On Sunday, February 16, The Guardian unveiled an anecdote from the 90-year-old actress' upcoming BBC documentary, Roleplay, about the terror she felt when encountered with the slithering serpents. "I'm a person who is frightened of a worm because one jumped inside my sandal when I was a little girl, and we couldn't get it out," she explained, adding that snakes were far more frightening than worms.

Dench was playing Cleopatra to Anthony Hopkins' Marc Antony in a stage performance of Shakespeare's Antony & Cleopatra in 1987. This production, much to her shock, required her to hold a live snake for the scene in which the Egyptian queen commits suicide after the death of her lover.
Though the snakes she would use during the play were only Garter snakes, which are not poisonous and present little danger to humans, she recalled telling her late husband Michael Williams about her fear. "He said, 'Jude, you know what you should do. Give them names," Dench recalled in the documentary.
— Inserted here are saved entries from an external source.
First-principles data

crystal & space group & system & experimental value & functional & remark & result \\
\hline
monoclinic MoOF4 & C2/c & - & - & rVV10 & - & bulk modulus 15 GPa \\
orthorhombic Y2O3 & Pbcn & - & Y2O3 (C-type, Ia-3): formation enthalpy -1905 kJ/mol & GGA-PBEsol & - & formation energy -3.64 eV per atom \\
trigonal Pt2Al3 & P-3m1 & - & - & GGA-PBEsol & - & elastic constant C33 312.7 GPa; elastic constant C44 84.87 GPa; Poisson's ratio (Hill average) 0.288; longitudinal speed of sound in a polycrystal 5.295 km/s; transverse speed of sound in a polycrystal 2.886 km/s; elastic Debye temperature 381.5 K \\
orthorhombic La4Ge2SSe & Imma & Imma ordering, 62% unlike pairs & - & r2SCAN+SOC & doubtful: it includes the strain energy of another functional's geometry & energy relative to the P2/m order -7.301 meV/atom \\
triclinic MgP4O8 & P-1 & - & - & r2SCANh & - & onset of strong absorption (10 per μm) 3.360 eV; reflectance at 589 nm 11.19 %; refractive index at 589 nm 1.978; extinction coefficient at 589 nm 0.199; refractive index at 193 nm 1.911; extinction coefficient at 193 nm 0.667 \\
orthorhombic CaYAg2Ga4 & Amm2 & - & - & OFR2 & - & calculated band gap 0.00 eV \\
trigonal Ga3B3As4Sb2 & P3m1 & - & - & GGA-PBEsol & - & volume 19.6 Å³ per atom \\
orthorhombic V2WSi6 & C222 & - & - & HSE & - & volume 12.7 Å³ per atom \\
A15 V3Ge & Pm-3n & +1% uniaxial strain along [110] & unstrained V3Ge (Pm-3n): volume 13.69 Å³/atom (diffraction) & r²SCAN & - & volume 13.3 Å³ per atom \\
Na2VS2F & C2/m & - & - & DFT-LDA & - & density of states within about 0.4 eV of the Fermi level 0.465 states/eV per atom; largest spin moment on one atom 1.038 μB \\
orthorhombic CS2 & Cmce & - & - & HSE06+D3 & - & calculated smallest direct gap 4.265 eV; hole mass (harmonic mean over directions) 1.670 m_e \\
murdochite-type Mg6MnO8 & - & - & - & GGA-PBEsol & - & volume 9.8 Å³ per atom \\
PtPd2Al & Fmmm & - & - & r²SCAN & - & volume 14.7 Å³ per atom \\
monoclinic PbCu3O4 & Pc & - & - & SevenNet-0 (machine-learned potential) & doubtful: it relaxed to a cell whose proportions differ from the given one's by over 8% & lowest optical phonon at the zone centre (negative if imaginary) 35.97 cm⁻¹ \\
AgAuIn4 & Amm2 & - & - & HSE & doubtful: it includes the strain energy of another functional's geometry & formation energy -0.07 eV per atom \\
tetragonal AuCu2Ag & I-4m2 & - & - & DFT-LDA & doubtful: it includes the strain energy of another functional's geometry & formation energy 0.03 eV per atom \\
hexagonal Ni6In2SnSb & P-6m2 & - & - & BLYP & doubtful: it includes the strain energy of another functional's geometry & formation energy 0.12 eV per atom \\
ThBi & R-3m & - & - & SOGGA11 & - & lowest optical phonon at the zone centre (negative if imaginary) 42.39 cm⁻¹ \\
VPtSe2Te2 & P-3m1 & - & - & rVV10 & - & volume 24.3 Å³ per atom \\
stannite Cu2HgSnSe4 & I-42m & - & band gap 0.17 eV (tetragonal) & r2SCAN0 & - & calculated smallest direct gap 1.021 eV \\
Sc4SnGeSe2 & P2/m & - & - & GGA-PBEsol & - & volume 21.1 Å³ per atom \\
rhombohedral KAgC2N2 & R-3m & under uniaxial strain of -3% in the [1-100] direction, other dimensions fixed & - & r²SCAN & - & calculated band gap 3.51 eV \\
orthorhombic TiRh5 & Cmmm & - & - & r²SCAN & - & density of states within about 0.2 eV of the Fermi level 1.008 states/eV per atom \\
monoclinic ZrV2Te4 & C2/m & - & - & r²SCAN & not the ground state & density of states within about 0.2 eV of the Fermi level 0.537 states/eV per atom; spin polarisation near the Fermi level 24.25 %; largest spin moment on one atom 2.275 μB \\
cubic Cs2LiOsC6N6 & Fm-3m & - & - & GGA-PBEsol & - & calculated band gap 0.00 eV \\
TaTiNb5Pd & Immm & - & - & BEEF-vdW & - & density of states within about 0.2 eV of the Fermi level 1.367 states/eV per atom \\
cubic Co3GaC & Pm-3m & - & - & SOGGA & doubtful: the average over energy may be far from the value at the Fermi level itself, and can even change the other way & density of states within about 0.2 eV of the Fermi level 0.549 states/eV per atom \\
Au3Ni4Si & P4/mmm & at 9 GPa & - & r²SCAN & - & lattice constant a 2.770 Å; lattice constant c 13.13 Å; density 14.07 g/cm³; mean distance to the nearest neighbour 2.505 Å; mean distance from the Ni site to its first shell of neighbours 2.627 Å \\
anatase (TiO2) & - & strained +3.38% in shear between [001] and [100] & unstrained TiO2 (anatase, I41/amd): smallest direct gap 3.5 eV, hole mass 0.8 m_e (298 K) & HSE & - & calculated smallest direct gap 4.026 eV; hole mass (harmonic mean over directions) 1.424 m_e; energy relative to the unstrained cell 2.125 meV/atom; shear stress 1.827 GPa \\
monoclinic Bi2PS2 & C2/m & - & - & HSE & - & calculated band gap 0.64 eV \\
MnPd2Co & I4/mmm & - & - & GGA-PBEsol & - & volume 13.3 Å³ per atom \\
rhombohedral KScBi2O6 & R3 & - & - & HSE & - & formation energy -1.74 eV per atom \\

Although naming the snakes as if they were pets made her more comfortable with them, the Shakespeare In Love actress was not prepared for a surprise encounter with one of the reptiles. She explained that after her character's death scene, she was carried offstage in the air by her castmates. "One night, the boys taking me kept hissing," she said. "I was wondering what on earth was going on. Then, back on stage at the very end of the play, the snake fell out of my wig as I did my bow." Somehow the snake, which was supposed to be placed "into a sack behind her throne," had ended up in her wig. Dench recalled being "so scared I lost my voice for two days."